D. Whether this matter should be stayed or dismissed
The Court must next determine if this matter should be stayed pending arbitration proceedings or be dismissed. The FAA requires that a court, "upon being satisfied that the issue involved in such suit or proceeding is referable to arbitration under such an agreement, shall on application of one of the parties stay the trial of the action until such arbitration has been had in accordance with the terms of the agreement. . . ." 9 U.S.C. § 3 (emphasis added). However, dismissal, rather than a stay of proceedings, is proper where all remaining claims are arbitrable. De Angelis v. Icon Entm't Grp. Inc., 364 F. Supp. 3d 787, 797 (S.D. Ohio 2019) (citing Hensel v. Cargill, Inc., 1999 WL 993775 (6th Cir. Oct. 19, 1999) (table)). See also Braxton v.
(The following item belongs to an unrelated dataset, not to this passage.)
[-3.777, 4.451, 1.888], [-5.036, 7.121, 1.888], [-3.777, 8.011, 1.888], [-2.518, 3.561, 1.888], [-1.259, 4.451, 1.888], [-7.553, 10.682, 1.888], [-8.812, 8.011, 1.888], [0.0, 3.561, 1.888], [1.259, 4.451, 1.888], [-6.294, 8.902, 3.147], [-7.553, 6.231, 3.147], [-3.777, 5.341, 3.147], [-2.518, 6.231, 3.147], [-6.294, 5.341, 3.147], [-5.036, 6.231, 3.147], [-1.259, 5.341, 3.147], [-2.518, 2.67, 3.147], [-8.812, 8.902, 3.147], [-7.553, 9.792, 3.147], [-1.259, 1.78, 3.147], [0.0, 2.67, 3.147], [-6.297, 8.011, 4.402], [-3.777, 8.009, 4.401], [-1.256, 4.45, 4.403], [-2.516, 3.562, 4.402], [-5.037, 7.12, 4.402], [-3.775, 4.453, 4.402], [-7.555, 7.12, 4.404], [-5.033, 3.561, 4.402], [-8.813, 8.01, 4.411], [0.002, 3.559, 4.414], [-0.002, 0.001, 4.411], [-1.259, 0.89, 4.411], [-5.038, 6.227, 5.654], [-7.565, 6.224, 5.656], [-3.774, 5.343, 5.656], [-2.51, 2.676, 5.66], [-6.3, 5.338, 5.658], [-1.248, 5.344, 5.656], [-6.304, 8.893, 5.664], [-2.512, 6.232, 5.658], [-7.556, 9.791, 5.674], [-1.255, 1.782, 5.674], [-8.813, 8.901, 5.679], [0.003, 2.67, 5.682], [-3.773, 4.458, 6.909], [-5.041, 7.112, 6.907], [-2.508, 3.578, 6.909], [-3.778, 7.998, 6.914], [-6.306, 7.99, 6.91], [-5.035, 3.57, 6.915], [-7.561, 7.099, 6.916], [-1.251, 4.468, 6.915], [1.263, 4.455, 6.944], [-8.816, 8.004, 6.947], [0.006, 3.567, 6.949], [-7.556, 10.676, 6.946], [-5.042, 6.215, 8.155], [-7.546, 6.18, 8.154], [-3.773, 5.357, 8.157], [-1.265, 5.388, 8.15], [-2.524, 6.257, 8.178], [-2.51, 2.708, 8.169], [-6.288, 5.31, 8.177], [-6.302, 8.862, 8.168], [-1.253, 1.788, 8.211], [-7.559, 9.783, 8.214], [0.002, 2.681, 8.238], [-8.814, 8.89, 8.238], [-5.009, 7.074, 9.404], [-3.802, 4.494, 9.404], [-7.55, 7.022, 9.397], [-1.254, 4.551, 9.396], [-6.297, 7.947, 9.426], [-2.509, 3.629, 9.423], [-5.006, 3.575, 9.481], [-3.812, 8.0, 9.486], [-8.752, 7.943, 9.507], [-0.052, 3.629, 9.506], [-7.553, 10.653, 9.512], [-1.255, 0.924, 9.514], [-1.188, 5.464, 10.584], [-7.627, 6.112, 10.586], [-6.307, 8.859, 10.619], [-4.019, 5.3, 10.622], [-4.8, 6.272, 10.626], [-2.504, 2.713, 10.614], [-7.537, 9.641, 10.669], [-1.274, 1.931, 10.674], [-6.604, 5.2, 10.732], [-2.212, 6.377, 10.729], [-8.487, 8.608, 10.753], [-0.32, 2.962, 10.751], [-6.175, 6.888, 12.637], [-2.644, 4.684, 12.634], [0.627, 2.222, 12.756], [-3.152, 7.565, 13.996], [-6.513, 9.905, 14.029], [-2.306, 1.665, 14.026], [-4.836, 8.723, 15.263], [-1.468, 6.408, 15.26], [1.883, 4.003, 15.277], [-7.771, 8.143, 16.4], [-4.412, 5.785, 16.383], [-1.052, 3.426, 16.399], [1.882, 4.005, 17.642], [-4.828, 8.751, 17.637], [-1.479, 6.379, 17.636], [0.622, 2.224, 18.688], [-6.089, 6.97, 18.688], [-2.737, 4.599, 18.687], [0.201, 5.193, 19.915], [-6.511, 9.938, 19.916], [-3.154, 7.565, 19.912], [0.618, 2.226, 21.044], [-6.092, 6.972, 21.044], [-2.735, 4.596, 21.043], [-1.057, 3.412, 22.204], [-7.774, 8.161, 22.2], [-4.412, 5.784, 22.198], [1.876, 4.007, 23.332], [-4.837, 8.753, 23.328], [-1.473, 6.376, 23.332], [-1.055, 3.411, 24.564], [-7.782, 8.162, 24.559], [-4.414, 5.786, 24.551], [0.202, 5.192, 25.617], [-6.519, 9.941, 25.604], [-3.154, 7.567, 25.595], [-2.727, 4.604, 26.842], [0.614, 2.224, 26.858], [-6.099, 6.972, 26.827]]}}], "notes_on_the_results": {"notes": ["the search could add or remove atoms at the chemical potentials given, as if from a reservoir, and the interface energy includes what that gained; had the two crystals been their only source, with pure elements left over, the same cells would give 4.67 J/m², or less if those elements reacted in turn"]}, "run_times": ["structure search with the learned potential PET-MAD (264 atoms): 1,000 s on 16 vCPUs (Intel Xeon).", "r²SCAN relaxation in our DFT code (264 atoms): 696 s on 16 vCPUs (Intel Xeon).", "r²SCAN single point in our DFT code (264 atoms): 1,207 s on 16 vCPUs (Intel Xeon)."]}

O'Charley's Rest. Properties, LLC, 1 F. Supp. 3d 722, 728-29 (W.D. Ky. 2014) (the Sixth Circuit follows the approach that a court may dismiss the action if all the claims in the suit will be referred to arbitration); Napier v. W. Chester Hosp., LLC, No. 1:18-cv-00234, 2019 WL 1317859, at *2 (S.D. Ohio Mar. 22, 2019) ("The Court is within its discretion to dismiss a case where all claims are subject to arbitration.") (citing Green v. Ameritech Corp., 200 F.3d 967, 973 (6th Cir. 2000)); Belmont Med. Care, LLC v. Cmty. Ins. Co., No. 2:18-cv-968, 2019 WL 1676003, at *6 (S.D. Ohio Apr. 17, 2019) (same). In this case, the Court determines that the Plan, with the severance of the provisions specifying a six-month limitation period (for mediation) and fourteen-day limitation period (for arbitration), is enforceable and all of plaintiffs' claims are subject to arbitration. Therefore, the Court concludes that dismissal without prejudice, rather than a stay of proceedings pending the conclusion of arbitration, is appropriate. See Napier, 2019 WL 1317859, at *3.
IV. Conclusion
Based on the foregoing, it is RECOMMENDED: (1) defendants' motion to dismiss plaintiffs' class and collective action for lack of subject matter jurisdiction and to compel mediation and arbitration (Doc. 11) should be GRANTED; (2) the arbitration agreement should be enforced without regard to the provisions requiring initiation of mediation within six months of accrual of an FLSA claim and arbitration within 14 days thereafter; and (3) this case should be DISMISSED without prejudice from the docket of this Court. Date: 7/31/19
/s/_________
Karen L. Litkovitz
United States Magistrate Judge
NOTICE
Pursuant to Fed. R. Civ. P. 72(b), WITHIN 14 DAYS after being served with a copy of the recommended disposition, a party may serve and file specific written objections to the proposed findings and recommendations. This period may be extended further by the Court on timely motion for an extension. Such objections shall specify the portions of the Report objected to and shall be accompanied by a memorandum of law in support of the objections. If the Report and Recommendation is based in whole or in part upon matters occurring on the record at an oral hearing, the objecting party shall promptly arrange for the transcription of the record, or such portions of it as all parties may agree upon, or the Magistrate Judge deems sufficient, unless the assigned District Judge otherwise directs. A party may respond to another party's objections WITHIN 14 DAYS after being served with a copy thereof. Failure to make objections in accordance with this procedure may forfeit rights on appeal. See Thomas v. Arn, 474 U.S. 140 (1985); United States v. Walters, 638 F.2d 947 (6th Cir. 1981).